India as a 'Great Power': Economics and International Relations
Convenor: Professor Kate Sullivan de Estrada
As India grabs headlines proclaiming it to be an emerging power, this course surveys the reality of those claims within the context of India’s role within its regional neighbourhood and on the world stage. Using a unique combination of theoretical lenses drawn from both international Relations and Economics, we address the question: will India become an international ‘great power’—and what kind of power will it become?
Through a course of eight lectures and classes, we will adopt a critical approach to the concept of a great power in the disciplines of International Relations (IR) and Economics and so examine the extent to which India might be considered a powerful state according to a range of measures; military, economic, and ‘social’. We will study India in relation to widely accepted characteristics of power and influence in world politics, but we will also be attentive to India’s particular sense of identity—a self-projection that has had, and will increasingly have, implications for India’s relations with its neighbours, Asia, and the wider world. We examine both India’s achievements and shortcomings and explore their outward projection.
We begin the option with one conceptual lecture that explores competing theories and perspectives on great power in IR, and one historical lecture that engages with scholarship that positions India’s political and economic power and influence in broader global and historical relief. In six subsequent lectures we focus on the political and economic aspects of power and influence in turn. Each lecture offers a thematic approach to India’s political or economic power and focuses on specific empirical case studies to enable concrete discussion of future projections about India’s emergence and growth. For example, we survey India’s hard power, its role in international institutions, and its ‘soft power’ and status, and we look into India’s economic boom, its performance as a technological leader, and its role in the global economy.

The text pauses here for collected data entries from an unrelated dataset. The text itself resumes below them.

Predictions of a model fitted to DFT for real and hypothetical materials (not first-principles results)

When a-S₀.₈₃Ge₀.₀₉Sb₀.₀₈ is calculated with ML-r²SCAN+D3 (remark: a learned potential made the glass), the estimated band gap excluding tail states is 2.08 eV.

When a-Si₀.₄₈Al₀.₃₁Y₀.₂₁O₁.₇₄ is calculated with ML-r²SCAN (remark: a learned potential made the glass), the estimated E_gap (incl. tail states) is 4.61 eV.

We ran ML-HSE06 on amorphous S19Sb11Se70 (remark: a learned potential made the glass) and found that its estimated band gap excluding tail states is 1.96 eV.

When amorphous Ge22Si7Sb7S51Te13 is calculated with ML-HSE06 (remark: a learned potential made the glass), the estimated band gap excluding tail states is 2.31 eV.

We ran ML-HSE06 on a-Se₀.₅₁Sb₀.₃₃As₀.₁₆ (remark: a learned potential made the glass) and found that its estimated band gap excluding tail states is 1.78 eV.

We ran ML-HSE06 on a-Si₀.₉₁Sr₀.₀₇Mg₀.₀₂O₁.₉₁ (remark: a learned potential made the glass) and found that its estimated E_gap (incl. tail states) is 5.68 eV.

When amorphous aluminum silicon oxynitride (Si/(Al+Si) = 0.46, N/(N+O) = 0.24) is calculated with ML-HSE06 (remark: a learned potential made the glass), the estimated E_gap (incl. tail states) is 4.50 eV.

We ran ML-r²SCAN on a-Si₀.₆₅Sc₀.₃₅O₁.₈₂ (remark: a learned potential made the glass) and found that its estimated E_gap (incl. tail states) is 4.31 eV.

When a-Se₀.₆₇S₀.₃₃ is calculated with ML-HSE06 (remark: a learned potential made the glass), the estimated band gap excluding tail states is 2.53 eV.

We ran ML-HSE06 on amorphous Sb79Al21 oxynitride with 16% N (remark: a learned potential made the glass) and found that its estimated E_gap (incl. tail states) is 3.01 eV.

When amorphous silicon aluminum strontium oxynitride (Al/(Si+Al+Sr) = 0.4, Sr/(Si+Al+Sr) = 0.1, N/(N+O) = 0.1) is calculated with ML-HSE06 (remark: a learned potential made the glass), the estimated E_gap (incl. tail states) is 4.78 eV.

When a-Se₀.₆₂Sb₀.₁₅Ga₀.₁₄As₀.₀₉ is calculated with ML-HSE06 (remark: a learned potential made the glass), the estimated band gap excluding tail states is 1.84 eV.

We ran ML-r²SCAN+D3 on amorphous Ge14Si9Se77 (remark: a learned potential made the glass) and found that its estimated band gap excluding tail states is 1.83 eV.

When a-Si₀.₄₁Ta₀.₄₁Sr₀.₁₈O₂.₀₃ is calculated with ML-HSE06 (remark: a learned potential made the glass), the estimated E_gap (incl. tail states) is 5.02 eV.

When amorphous La53Se25Ta22 oxynitride with 39% N is calculated with ML-r²SCAN (remark: a learned potential made the glass), the estimated E_gap (incl. tail states) is 2.68 eV.

We ran ML-r²SCAN on amorphous silicon yttrium tantalum oxynitride (Y/(Si+Y+Ta) = 0.28, Ta/(Si+Y+Ta) = 0.21, N/(N+O) = 0.31) (remark: a learned potential made the glass) and found that its estimated E_gap (incl. tail states) is 2.92 eV.

When a-Al₀.₇₃Si₀.₁₆Ti₀.₁₁O₁.₆₄ is calculated with ML-HSE06 (remark: a learned potential made the glass), the estimated E_gap (incl. tail states) is 4.51 eV.

We ran ML-r²SCAN+D3 on a-Te₀.₆₁Ge₀.₁₇Al₀.₁₅Se₀.₀₇ (remark: a learned potential made the glass) and found that its estimated band gap excluding tail states is 1.08 eV.

When a-Se₀.₇Te₀.₂₅Si₀.₀₅ is calculated with ML-HSE06 (remark: a learned potential made the glass), the estimated band gap excluding tail states is 1.74 eV.

We ran ML-HSE06 on a-Ti₀.₃₉Si₀.₂₈Sr₀.₁₈Sc₀.₁₅O₁.₇₅ (remark: a learned potential made the glass) and found that its estimated E_gap (incl. tail states) is 4.57 eV.

We ran ML-r²SCAN on amorphous Sb oxynitride with 35% N (remark: a learned potential made the glass) and found that its estimated E_gap (incl. tail states) is 1.90 eV.

When a-Al₀.₄₉Ta₀.₄₂Si₀.₀₅Ti₀.₀₄O₁.₉₆ is calculated with ML-HSE06 (remark: a learned potential made the glass), the estimated E_gap (incl. tail states) is 4.74 eV.

When amorphous As32Sb21Se47 is calculated with ML-r²SCAN+D3 (remark: a learned potential made the glass), the estimated band gap excluding tail states is 1.46 eV.

We ran ML-r²SCAN on amorphous Al37La36Ta16As11 oxide (remark: a learned potential made the glass) and found that its estimated E_gap (incl. tail states) is 4.12 eV.

When amorphous Ge30Ga15S55 is calculated with ML-HSE06 (remark: a learned potential made the glass), the estimated band gap excluding tail states is 2.42 eV.

When amorphous Ge44Sr38Al18 oxide is calculated with ML-r²SCAN (remark: a learned potential made the glass), the estimated E_gap (incl. tail states) is 3.76 eV.

When amorphous Y75Ge25 oxynitride with 37% N is calculated with ML-r²SCAN (remark: a learned potential made the glass), the estimated E_gap (incl. tail states) is 2.85 eV.

We ran ML-r²SCAN on amorphous Si53Ti28Sr19 oxynitride with 35% N (remark: a learned potential made the glass) and found that its estimated E_gap (incl. tail states) is 2.23 eV.

When amorphous Mg50Al29Ti14As7 oxide is calculated with ML-HSE06 (remark: a learned potential made the glass), the estimated E_gap (incl. tail states) is 4.66 eV.

We ran ML-r²SCAN on amorphous silicon titanium oxynitride (Ti/(Si+Ti) = 0.28, N/(N+O) = 0.09) (remark: a learned potential made the glass) and found that its estimated E_gap (incl. tail states) is 2.57 eV.

We ran ML-r²SCAN on amorphous Si48Ta37Al15 oxide (remark: a learned potential made the glass) and found that its estimated E_gap (incl. tail states) is 3.80 eV.

When amorphous La66As34 oxynitride with 8% N is calculated with ML-r²SCAN (remark: a learned potential made the glass), the estimated E_gap (incl. tail states) is 3.41 eV.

Students will develop a critical ability to understand the theoretical assumptions that have shaped much of the scholarship on great powers and, by extension, appraisals of the extent of India’s global power and influence. The course will offer students a range of measures by which to assess the extent of, and the limits to, India’s international power. Central learning outcomes will include the development of an awareness of the complexity of selecting indicators of power, and an appreciation of the need to explore the roots of power projection in domestic political and economic processes, as well as in their regional and international context.
Take a look at…
Deepa Ollapaly and Rajesh Rajagopalan. 2012. 'India: Foreign Policy Perspectives of an Ambiguous Power’, in: Henry R. Nau and Deepa M. Ollapally, eds. Worldviews of Aspiring Powers. Oxford: Oxford University Press, pp.73-113.
Pranab Bardhan. 2012. Awakening Giants, Feet of Clay: Assessing the Economic Rise of China and India. Princeton: Princeton University Press.